Month: February 2008
I’ve eyed the north-facing gladded lines just south of West River Street for years. Recently, tracks have been laid down after big storms. On the drive back to Sierra Meadows, after a crowded day at Squaw, I think about taking a day to ski those lines myself. Yesterday we got eight inches and the time was right. I started from the top of Rainbow Street in Sierra Meadows. The summit terminal of the old Poma lift (the oldest ski lift in California) is located next to a water tank at the top of an access road above Rainbow. The Poma lift line down to the Cottonwood restaurant is not that steep (but pointing it on old wooden skis with no edges probably felt like it!), so I navigated skiers left across a meadow to access the steeper terrain facing West River Street. Here the slope steepens to around 34-degrees. Looking down at the Truckee River and West River Street, I dropped into the fresh eight inches. Though I could still feel the scratch below, the turns were fresh and the total vertical – from the top of the Poma to the Meadow by the Truckee River – was 400 feet. From there it’s a short skin or hike back to the Cottonwood. Laps here should be even better after the next big storm. -Rob McCormick
Despite icy conditions, skiers hucked huge cliffs — and stuck the landings fluidly — at Squaw’s freeskiing competition last week. The performances were amazing. One after another, skiers dropped big air onto hardpack and skied away. It left me wondering whether improvements in equipment had anything to do with the performances. Fat skis and dampening boots and bindings may help, but most of the credit goes to the competitors. “It’s the skiers” says Shane McConkey, “The level of skiing is much higher than it used to be when I was competing.”

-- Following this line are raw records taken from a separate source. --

{"formula": "Hf2SiO", "sg": "P6_3/mmc", "case": "+0.5% biaxial strain in the (0001) plane", "xc": "DFT-PBEsol", "remark": "without LO-TO splitting", "top zone-centre optical mode [1/cm]": 458}
{"formula": "Ta3WZr2", "sg": "R-3m", "xc": "EAM (force field)", "remark": "doubtful: it relaxed to a cell whose proportions differ from the given one's by over 8%; without LO-TO splitting", "top zone-centre optical mode [1/cm]": 224}
{"formula": "PdTi2Si2", "sg": "Immm", "xc": "hybrid DFT (HSE06)", "average volume per atom [Å³/atom]": 14.8}
{"formula": "InS", "sg": "Pnnm", "case": "-3.6% biaxial strain in the (100) plane", "measured": "InS (orthorhombic, Pnnm): a = 4.451, b = 10.65, c = 3.946 Å (single crystal, 275 K, single-crystal X-ray diffraction, on the paper's own axes); unstrained InS (Pnnm): density = 5.18 g/cm³", "xc": "DFT (r2SCAN)", "unit-cell parameter a [Å]": 5.068, "length of lattice vector b [Å]": 10.27, "unit-cell parameter c [Å]": 3.819, "ρ_calc [g cm⁻³]": 4.909, "mean nearest-neighbour distance [Å]": 2.508, "minimum distance from S to its nearest neighbors [Å]": 2.508}
{"formula": "InZnCuBa", "sg": "R3m", "xc": "PET-OMAD-S (machine-learned potential)", "modulus of rigidity (Hill average) [GPa]": 13.79, "Young's modulus (Voigt–Reuss–Hill average) [GPa]": 37.41, "C11 [GPa]": 73.91, "C12 [GPa]": 40.97, "C13 [GPa]": 25.41, "C33 [GPa]": 64.30}
{"formula": "AlBP2", "sg": "P3m1", "case": "+0.5% uniaxial strain along [1-100]", "xc": "MS1", "E_strain [meV/atom]": 0.229, "stress along the uniaxial loading direction (positive for tension) [GPa]": 0.970}
{"formula": "Ba2LaNbO6", "sg": "C2/m", "case": "+1% uniaxial strain along [010]", "measured": "unstrained Ba2LaNbO6 (C2/m): volume = 15.61 Å³/atom (300 K, diffraction)", "xc": "PET-MAD-S 1.6+D3(BJ) (machine-learned potential)", "average volume per atom [Å³/atom]": 16.1}
{"formula": "SnTi2", "sg": "P6_3/mmc", "measured": "volume = 17.81 Å³/atom (diffraction)", "xc": "DFT (LDA)", "average volume per atom [Å³/atom]": 17.1}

Skiers are trying to qualify for the 2008 Subaru Squaw Valley USA Open Freeskiing Finals today in Enchanted Forest. The finals will be held tomorrow in the C2 area.
Yesterday I went to Squaw to check out the 48Straight events. While the competition was exciting, the slopes were wall to wall with people. Today, I’m getting away from the crowds and heading out on an overnight trip to the Benson Hut. The Sierra Club hut sits on Anderson Ridge above Truckee, between Squaw and Sugar Bowl. Our group of eight will head out from the top of Sugar Bowl’s Lincoln Chair this morning. The skin to the hut along the ridge takes around two hours. Then it’ll be time to drop our stuff, settle in and make some ski laps. Tomorrow morning we’ll have time for some more laps, before skiing down into Coldstream Canyon. On our way out, we’ll pass the Lost Trail Lodge and then return to Truckee. The weather is supposed to be warm (highs in the low 50’s and relatively calm and clear) so hopefully we’ll get some corn. I’ll post a trip report when I return.
This weekend the 48Straight and Keep King of the Mountain Tour come to Squaw Valley, bringing skiercross, bordercross and superpipe competitions. At night, big-time performers like the Roots and the Crystal Method will play in the village. Here’s a photo of the course, which starts at the top of Siberia, from this morning. Check out the concert schedule and buy tickets.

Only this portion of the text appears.